According to the text about the movie The Bicycle Thieves, what do Antonio and his wife sell in order to get his bike out of hock?

**Selected text:**
========

Next, I have an Italian movie. It's subtitled, and it's really an awesome movie. It's 1948's Ladri di Biciclette (The Bicycle Thieves). It has 8.4 stars and is ranked #83 on IMDb's Top 250 List.

It's about an unemployed man, Antonio Ricci (Lamberto Maggiorani) who manages to get a job hanging posters, if he has a bicycle. He sold his bike to a pawn shop in order to get money for food, so he and his wife sell their bedsheets in order to get his bike out of hock so he can have this job. On the first day of work, his bike gets stolen. Reporting his stolen bike to the cops do nothing. The next day, he and his son, Bruno (Enzo Staiola) wander around Rome, looking for his stolen bike. The leads they get quickly fall apart. He thinks he found the guy that stolen his bike, but the neighborhood the young man lives in comes to the man's defense. At one point, Antonio is so desperate that he also steals a bike, but is quickly caught.

At the end of the movie, Antonio still hasn't found his bike.

========

**Supplied entries:**
ML estimates for real and hypothetical materials.

| crystal | space group | system | theory | remark | result |
|---|---|---|---|---|---|
| Na5TaMo5Te8 | P1 | neutral Te vacancy, Te-rich | ML-r2SCANh | - | energy of formation 3.14 eV |
| In₂NiO₆Rh | P2₁/c, monoclinic | - | ML-r2SCAN+U | - | predicted band gap E_g 0.10 eV |
| KNaCo3Se2S2 | Ibam | - | ML-DFT (r2SCAN) | without LO-TO splitting | highest Γ-point phonon frequency 333 cm^-1 |
| C₂FePt₂RuY₂ | P6̄m2, hexagonal | - | ML-DFT (r2SCAN) | - | ΔE_f -0.51 eV per atom |
| Ga₃Ru₅Y₂ | P4mm, tetragonal | - | ML-r2SCAN, quasi-harmonic to first order | - | average linear CTE at 300 K (r2SCAN) 8.8 ppm/°C |
| Ba₃CaCd₆S₁₂ | P3̄1m, trigonal | - | ML-DFT (r2SCAN) | - | shear modulus 18.3 GPa |
| AsGe₃O₈ | P4̄, tetragonal | (110)-oriented surface, from the bulk band edges | ML-DFT (r2SCAN) | - | ionization potential 7.20 eV |
| N₅Ti₃W₄Zr₃ | Cm, monoclinic | - | ML-DFT (r2SCAN) | - | resistivity ρ at 300 K 30.3 uOhm cm |
| cubic KTaO₃(110) on cubic GaAs(111)B | - | - | ML-r2SCAN+rVV10 with HSE06 band edges | - | VBM of the film relative to the substrate -3.50 eV |
| CsTe₂Yb | R3̄m, rhombohedral | - | ML-r2SCAN+rVV10 | without LO-TO splitting | highest Γ-point phonon frequency 144 cm^-1 |
| amorphous AlTaTiSiOx (Al:Ta:Ti:Si = 54:35:7:4) | - | - | an ML model of a learned potential | - | ρ 4.84 g/cm3 |
| Lu₃Se₇SiZn | P6₃, hexagonal | As(Se) | an ML model of the study of a defect (r2SCAN, against HSE06's band edges) | further charges may be stable | defect formation energy for a midgap Fermi level, minimized over the allowed atomic chemical potentials 0.81 eV |
| Dy₃GaS₂ | Immm, orthorhombic | Vac(S)×, S-rich | ML-DFT (r2SCAN) | - | energy of formation 5.16 eV |
| C₂H₈N₆Pd₂ | Pna2₁, orthorhombic | - | ML-r2SCAN+rVV10 | - | electron effective mass 1.66 m0 |
| GeLi₄O₁₀SiV₂ | P4̄m2, tetragonal | - | ML-r2SCAN+U+rVV10 | - | electron effective mass 5.9 m0 |
| monolayer MoSSe (S side down) on RuAl(110) | - | - | ML-r2SCAN+rVV10 with HSE06 band edges | this method failed a lab check | electron barrier height 0.67 eV |
| CeNRhSi | P4/nmm, tetragonal | Vac(N)×, N-rich | ML-DFT (r2SCAN) | - | energy of formation 3.08 eV |
| Ga₆Mn₆Se₁₀Te₅ | Fdd2, orthorhombic | (130)-oriented surface | ML-r2SCAN+rVV10 | - | ionization potential 5.49 eV |
| amorphous Sn–Ge–Se (11 at.% Sn, 42 at.% Ge and 47 at.% Se) | - | - | ML-r2SCAN with HSE06's shift | a learned potential made the glass; this method failed a lab check | predicted Tauc band gap 0.72 eV |
| STeZn₂ | P4̄m2, tetragonal | Vac(Zn) | ML-hybrid DFT (HSE06) | further charges may be stable | (0/-1) defect level above the top of the valence band 0.33 eV |
| tetragonal Y₂Ge₂O₇(001) on cubic BeSe(110) | - | - | ML-r2SCAN+rVV10 with HSE06 band edges | - | VBM of the film relative to the substrate -3.18 eV |
| a-Sc₀.₈Zr₀.₂O₁.₃₇N₀.₁₅ gate dielectric on Ge | - | - | ML-r2SCAN with hybrid band edges | a learned potential made the glass; this method failed a lab check | CBM of the insulator relative to the semiconductor 2.28 eV |
| CsLaNaO₅Ta | P4/nmm, tetragonal | - | ML-DFT (r2SCAN) | - | compression modulus 74 GPa |
| KNdO₃Pd | C2/m, monoclinic | - | ML-DFT (r2SCAN) | - | static dielectric constant 13.0 |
{"formula": "YScN2", "sg": "Pbca, orthorhombic", "xc": "ML-HSE06", "ΔHf [eV/atom]": -1.78}
{"formula": "ErPdB4", "sg": "Pbam", "case": "(041) surface", "xc": "ML-r²SCAN", "work function φ [eV]": 4.20}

ML estimates (not simulated directly)

formula & symmetry & system & theory & work function Φ [eV] \\
\hline
STeY3(10-1) surface & P21/m, no. 11 & - & ML-r2SCAN meta-GGA & 3.0 \\
Mo6Na3Pb3Pd6Te10(0001) surface & P-6m2, no. 187 & - & ML-r2SCAN meta-GGA & 2.8 \\
Cu5Au4Ni intermetallic & P4/m, no. 83 & (111) surface plane & ML-r2SCAN meta-GGA & 4.8 \\
V5Ga3Hg6Mo3 intermetallic & P-1, no. 2 & (10-2) surface plane & ML-r2SCAN meta-GGA & 4.3 \\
Estimates, from a fitted model

Columns: ML-estimated elastic constant C12 [GPa]; ML-estimated average volume per atom [Å³]; ML-estimated bulk modulus [GPa]; ML-estimated Debye θ [K]; ML-estimated enthalpy of formation [eV/atom]
CuClF: 27.4, 16.46, 28.4, 241, -1.2
F₃K₀.₉₇Rb₀.₀₃Zn: 52, 13.37, 78, 435, -2.9
KSeCl₃: 8.4, 28.5, 12.7, 160, -1.2
Fe₇Ge: 81, 12.07, 140, 401, -0.05
Cs₂Sc₃Cd₂Br₁₅: 11.0, 33.5, 14.0, 136, -1.8
Co0.08Mn2.35Fe0.47Ca0.12Al1.98Si3O12: 110, 9.84, 178, 721, -2.9
O₆Zr₅: 111, 12.46, 193, 520, -3.1
Ti₀.₆₉V₀.₃₁: 99, 16.32, 113, 286, -0.01
Sr6Gd2Ti4O17: 91, 13.31, 145, 483, -3.5
ordered Cs₀.₅Rb₀.₅Br: 7.4, 40.7, 14.5, 138, -2.1
Ba₀.₅Sr₀.₅ClF: 26.4, 21.8, 47.6, 271, -3.6
KCl₀.₁Br₀.₉: 6.3, 35.5, 15.7, 174, -2.1
Gd₀.₁₆Ce₀.₈₄Ni₃: 97, 14.66, 132, 284, -0.37
F₂: 3.57, 15.15, 4.01, 157, -0.22
HfSe₁₂: 11.7, 27.2, 18.0, 157, -0.31
NaSrF₃: 27.9, 14.97, 55, 391, -3.7
V₀.₄Cr₀.₆ (Im-3m): 128, 12.57, 197, 508, -0.04
Pd₀.₉₄Fe₀.₀₆: 152, 14.68, 193, 280, -0.03
Mg₀.₉₈Rh₀.₀₂O₂Li₂: 57, 8.75, 102, 854, -2.5
Ni3.04Al0.748Si0.132Ta0.08 (Pm-3m): 154, 11.35, 190, 470, -0.41
Al₃Fe₂As₂P₃: 63, 16.05, 99, 450, -0.53
InZn₂: 46.8, 18.39, 63, 218, -0.01
Sr(HO)₂: 29.1, 11.96, 31.8, 337, -2.0
Sn0.15Ge0.85: 37.8, 24.1, 71, 321, 0.02
Na₂Li₄Y₃Sb₅: 24.6, 24.1, 40.7, 269, -0.9
YCu9.04Ga2.96: 85, 13.61, 123, 340, -0.24
CeCo₂B₂N: 120, 10.88, 198, 512, -0.8
CsEu₄S₅: 12.8, 28.3, 47.6, 231, -2.3
VGeMo: 138, 14.45, 206, 490, -0.33
Na₂Tl₃In₃Ag₆S₁₀: 29.9, 22.9, 39.0, 181, -0.51
SrBeF4: 39.7, 12.63, 59, 384, -4.0
NbHgBr₆: 8.9, 30.6, 14.0, 125, -0.9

Approximate values from a learned model for real and hypothetical materials (not calculations)

We ran ML-DFT-r2SCAN on Li<sub>2</sub>SrTe<sub>2</sub> [Pnma, No. 62] and found that its electronic permittivity by r2SCAN is 5.31.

Neural-network predictions for possibly hypothetical materials

ML-r²SCAN predicts that amorphous ZrO<sub>2</sub> with a CoRh metal gate (remark: a learned potential made the glass) has a rigid work of separation of 1.84 J m-2. ML-r²SCAN predicts that amorphous HfO<sub>2</sub> with a crystalline Mo<sub>3</sub>HfC<sub>4</sub> metal gate (remark: a learned potential made the glass) has a rigid work of separation of 1.71 J m-2. ML-r²SCAN gives amorphous HfO<sub>2</sub> with a crystalline TaInC<sub>2</sub> metal gate (remark: a learned potential made the glass) a rigid work of separation of 1.33 J m-2. ML-r²SCAN predicts that amorphous HfSiO<sub>4</sub> with a crystalline V<sub>3</sub>Pb metal gate (remark: a learned potential made the glass) has a rigid work of separation of 1.18 J m-2.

Values estimated by a neural network for possibly hypothetical materials.

ML-DFT (r2SCAN) gives BLaO3 (space group Pcca, no. 54) a phonon free energy Fph(200 K) of 78.5 meV atom⁻¹.

ML-DFT (r2SCAN) predicts that Hf2U6C4N3 (space group P-3m1) has a phonon free energy Fph(200 K) of 32.4 meV atom⁻¹.

ML-DFT (r2SCAN) gives Zr2GaPd4P4 (space group I-42m, no. 121) a phonon free energy Fph(200 K) of 14.8 meV atom⁻¹.

ML-DFT (r2SCAN) predicts that Sr3CaSi2O8 (space group C2/c) has a phonon free energy Fph(200 K) of 58.5 meV atom⁻¹.

ML-DFT (r2SCAN) predicts that La3NdAg4S8O32 (space group Cm, no. 8) has a phonon free energy Fph(200 K) of 68.9 meV atom⁻¹.

ML-r2SCAN+U gives KCr(SO4)2 (chromium potassium sulfate) (space group P-3, no. 147) a phonon free energy Fph(200 K) of 81.6 meV atom⁻¹.

ML-DFT (r2SCAN) predicts that YNi4Cd (space group F-43m, no. 216) has a phonon free energy Fph(200 K) of 10.0 meV atom⁻¹.

ML-r2SCAN+U gives tantalite-(Mn) (manganese tantalate) a phonon free energy Fph(200 K) of 57.6 meV atom⁻¹.

ML-r2SCAN+U gives Zn7NiO8 (space group Pm, no. 6) a phonon free energy Fph(200 K) of 46.5 meV atom⁻¹.

ML-r2SCAN+rVV10 predicts that BaSr5S6 (space group C2/m, no. 12) has a phonon free energy Fph(200 K) of 5.2 meV atom⁻¹.

ML-r2SCAN+U gives Ca4FeCo3P4O16F8 (space group P2_1/c, no. 14) a phonon free energy Fph(200 K) of 66.2 meV atom⁻¹.

ML-DFT (r2SCAN) gives Cs6Rb2HfSnO8 (space group P21) a phonon free energy Fph(200 K) of 3.3 meV atom⁻¹.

Values estimated by a neural network for known or invented materials.

## crystalline IrMo/amorphous ZrO2 interface
ML-r2SCAN results
remark: a learned potential made the glass
W_sep (unrelaxed): 2.99 J/m2

## hafnium tungstate (HfW2O8) in P213, Nb_W center, optimal growth conditions for forming the defect
ML-r2SCAN with HSE06 band edges results
remark: further charges may be stable
defect formation energy with EF halfway between the VBM and CBM: 1.21 eV

## SrVF7 (strontium vanadium fluoride) in P21/m
ML-r2SCAN0 results
high-frequency dielectric constant: 2.47

## Ti2CCl2/monolayer HfSe2
ML-r2SCAN+rVV10 with HSE06 band edges results
remark: this method failed a lab check
ΦBn: 0.25 eV

## glassy Si–Sr–Al–O (19.1 at.% Si, 17.9 at.% Sr, 2.8 at.% Al and 60.2 at.% O)
ML-HSE06 results
remark: a learned potential made the glass
estimated Eg including tail states: 5.31 eV

## Heusler Co2MnGe, neutral V_Co center, Co-rich conditions
ML-r2SCAN results
formation energy: 0.96 eV

## YCo2Si2 (yttrium cobalt silicide) in I4/mmm
ML-r2SCAN results
remark: without LO-TO splitting
highest phonon wavenumber at q = 0 (without LO–TO splitting): 428 1/cm

## Sb2SeS2 in Pnma, (101) surface, from the bulk band edges
ML-r2SCAN+rVV10 results
ionisation energy: 5.63 eV

## Cu9SnIr4Pd9Ru in P2/m, (001) surface
ML-RPBE results
RPBE-calculated sulfur adsorption energy ΔE_S*: -0.85 eV

## Zn2Te3O8 in C2/c
ML-HSE06 results
high-frequency dielectric constant: 3.87

## HCrP2O7 in P-1
ML-HSE06 results
high-frequency dielectric constant: 2.89

## Al(110)/monolayer ZrS3
ML-r2SCAN+rVV10 results
Wad (unrelaxed): 1.38 J/m2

========

**Answer to the exercise:**
Their bedsheets.